In the decision discussed here, the Court of Vicenza listed several indicators that a supervisory board may be inadequate and, therefore, that its company’s 231 Model may be inadequate as well:

  1. Lack of independence of the members of the supervisory board. In the case at hand, the Court of Vicenza asserted that the supervisory board of BPV was composed of non-independent members, since (i) the internal member of the supervisory board also held the position of internal auditor at the entity; therefore, he reported to and worked under those he was required to supervise[3]; and (ii) the other two members were lawyers who provided consulting services to BPV’s special purpose vehicle company and to a subsidiary wholly owned by the bank and who received very significant remuneration over the years for their services.


  1. Inactivity of the supervisory board. The court noted that supervisory board meeting minutes clearly evidenced the board’s inactivity and demonstrated that it was limited to a formal exercise of its duties, meaning mere discussion between the compliance officer and the chairman of the board of statutory auditors. Indeed, the minutes did not show any planned audits in the areas where there was risk that specific offenses might be committed, especially those disputed in the case at hand. The most recent supervisory board meeting minutes were dated 2014, a sign that since 2014 the supervisory board had substantially ceased to function.

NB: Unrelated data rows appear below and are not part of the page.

Machine-learning estimates, not calculations

Task: estimate the ML-predicted HSE06 result for As_O with a neighbouring V_O with charge +1 in ZnO [P63mc] (wurtzite).
Answer: migration barrier 1.99 eV

Q: What does ML-estimated r2SCAN give for vacancy-mediated C_O (V_O partner) carrying total charge -2 in HfO2 [P21/c] (monoclinic)?
A: The activation energy for migration is 3.25 eV.

Task: estimate the ML-r2SCAN result for C interstitial carrying total charge +4 in In2O3 [Ia-3] (bixbyite).
Answer: migration barrier 1.71 eV

Task: estimate the ML-estimated r2SCAN result for the +2 state of the Ba interstitial in SrTiO3 [I4/mcm] (tetragonal).
Answer: kinetic barrier to long-range diffusion 1.55 eV

Task: estimate the surrogate HSE06 result for Au migration by the interstitial mechanism in ZnTe [F-43m] (zinc-blende, charge -1).
Answer: rate-limiting migration barrier 0.73 eV

Q: What does ML-predicted r2SCAN give for diffusing Zr interstitials in the +2 charge state in SiC (4H)?
A: The diffusion barrier is 2.34 eV.

Q: What does ML-predicted r2SCAN give for the -2 state of interstitial S atoms in GaAs (zinc-blende)?
A: The energy barrier for diffusion (excluding formation) is 1.05 eV.

Q: What does ML-r2SCAN give for the +3 state of interstitial B atoms in Y2O3 (bixbyite)?
A: The activation energy for migration is 2 eV.

Q: What does ML-r2SCAN give for I atom at an interstitial site with charge +1 in GeO2 (α-quartz)?
A: The migration barrier is 0.87 eV.

Task: estimate the ML-r2SCAN result for migration of interstitial antimony in GaP [F-43m] (zinc-blende, charge +3).
Answer: migration barrier 1.57 eV

Task: estimate the ML-predicted r2SCAN result for Pt(i) [0] in zinc-blende ZnS.
Answer: migration barrier 0.83 eV

Q: What does ML-predicted r2SCAN give for Bi in interstitial configuration in the +5 charge state in Hf0.5Zr0.5O2 in hafnia's polar orthorhombic form, with Hf and Zr in alternate (001) planes?
A: The migration barrier is 2.38 eV.

Q: What does surrogate HSE06 give for Nb(i)(+5) in monoclinic ZrO2?
A: The migration enthalpy is 2.18 eV.

Task: estimate the ML-estimated r2SCAN result for the Sr_Al–V_Al complex in the -4 charge state in AlAs [F-43m] (zinc-blende).
Answer: migration enthalpy 2.34 eV

Task: estimate the ML-r2SCAN result for the -2 state of Ag(Ge) diffusing via V(Ge) in Ge [Fd-3m] (diamond-cubic).
Answer: hopping barrier for long-range diffusion 1.17 eV

Q: What does ML-predicted r2SCAN give for chromium migration by the interstitial mechanism in ZnSe [F-43m] (zinc-blende, charge +1)?
A: The diffusion barrier is 0.5 eV.

Q: What does ML-HSE06 give for C(i) with charge -2 in ZrSiO4 (zircon-type)?
A: The migration barrier is 1.54 eV.

Q: What does estimated r2SCAN give for substitutional Cd on the Si sublattice diffusing with a Si vacancy [0] in silicon?
A: The migration enthalpy is 1.88 eV.

Task: estimate the estimated r2SCAN result for S_C bound to a nearest-neighbour C vacancy with charge -1 in C [Fd-3m] (diamond-cubic).
Answer: kinetic barrier to long-range diffusion 7.33 eV

Q: What does surrogate r2SCAN give for N_int in the -1 charge state in Ga2O3 (β-phase)?
A: The long-range migration barrier is 1.4 eV.

Task: estimate the ML-HSE06 result for interstitially diffusing Pd [+1] in WS2 (bulk 2H).
Answer: migration energy 0.75 eV

Q: What does ML-estimated r2SCAN give for Re_Be + V_Be complex, q = -1 in BeO (wurtzite)?
A: The kinetic barrier to long-range diffusion is 2.59 eV.

Q: What does estimated r2SCAN give for mobile interstitial Co, q = +2 in Sc2O3 (bixbyite)?
A: The migration barrier is 1.3 eV.

Task: estimate the ML-r2SCAN result for diffusing As interstitials carrying total charge +5 in rhombohedral LaAlO3.
Answer: migration barrier 2.59 eV

Q: What does ML-estimated HSE06 give for the 0 state of Pd(i) in La2O3 (hexagonal)?
A: The kinetic barrier to long-range diffusion is 0.69 eV.

Task: estimate the ML-r2SCAN result for interstitial zirconium diffusion in SnO [P4/nmm] (tetragonal, charge +4).
Answer: rate-limiting migration barrier 1.36 eV

Task: estimate the estimated r2SCAN result for Hf substituting Ni and migrating via a Ni vacancy in Ni (fcc).
Answer: migration barrier 1.36 eV

Q: What does ML-r2SCAN give for migration of interstitial Mg in Si3N4 [P63/m] (β-phase, charge 0)?
A: The energy barrier for diffusion (excluding formation) is 0.32 eV.

Q: What does ML-r2SCAN give for Te substituting N and migrating via a N vacancy in rock-salt ZrN?
A: The long-range migration barrier is 4.23 eV.

Q: What does ML-predicted r2SCAN give for P_Al with a neighbouring V_Al in fcc Al?
A: The rate-limiting migration barrier is 0.99 eV.

Task: estimate the ML-predicted r2SCAN result for K_Al bound to a nearest-neighbour Al vacancy, q = -5 in Al2O3 (θ-phase).
Answer: long-range migration barrier 2.84 eV

Q: What does surrogate HSE06 give for Pt(i) with charge +4 in YF3 [Pnma] (orthorhombic)?
A: The migration energy is 2.44 eV.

  1. Inappropriateness of information flows and whistleblowing system. The court indicated that (i) neither the 231 Model nor the internal structure of the bank provided a specific procedure concerning the flow of information from company offices and departments to the supervisory board about the areas where there was a risk that a predicate offense might be committed; and that (ii) the only opportunity to report violations was to email such reports to the chairman of the supervisory board, an inadequate method that did not guarantee confidentiality or whistleblower safeguards.


  1. Lack of autonomous powers of initiative and supervision. The 231 Law expressly provides that “[…] the task of supervising the functioning and observance of 231 Models and ensuring their updating is entrusted to a body of the entity with autonomous powers of initiative and control […].” In the case at hand, the only power granted to the supervisory board was to report activity to senior management, without any further power to act autonomously. The Court of Vicenza found that any audit activity had to be submitted to BPV management for their approval.


  1. Failure to impose sanctions. Finally, the court identified one more indicator that pointed to the inefficiency and ineffectiveness of the BPV supervisory board: the lack of recommendations for disciplinary action. Indeed, proposals to the appropriate company bodies to start disciplinary proceedings in case of irregularities are certainly important indicators of the effectiveness of a supervisory board’s activity, as they prove the board is focused on sanctions for noncompliance with the provisions of the 231 Model.


The decision of the Court of Vicenza is significant, as it outlines the role a supervisory board must play to help establish an adequate and effective compliance system. In particular, in order to ensure effective implementation of the 231 Model, the supervisory board cannot limit its activity to mere formal control; instead it must effectively monitor the 231 Model by means of adequate and specific powers, oversight, and rules that guarantee its independence from internal corporate bodies, as well as an appropriate reporting system that includes keeping detailed records of the exchange of information and audits performed.


You can find the decision of the Court of Vicenza at the following link: QUI

[1]Pursuant to sections 2638 and 2637 of the Italian Civil Code and section 25 ter, paragraph 1, lett. R) and S) of Legislative Decree No. 231/2001.

[2]This offense was charged only to individuals and is not included in the predicate offenses pursuant to Legislative Decree No. 231/2001.

[3] These same people were challenged with committing the offenses in the case at hand.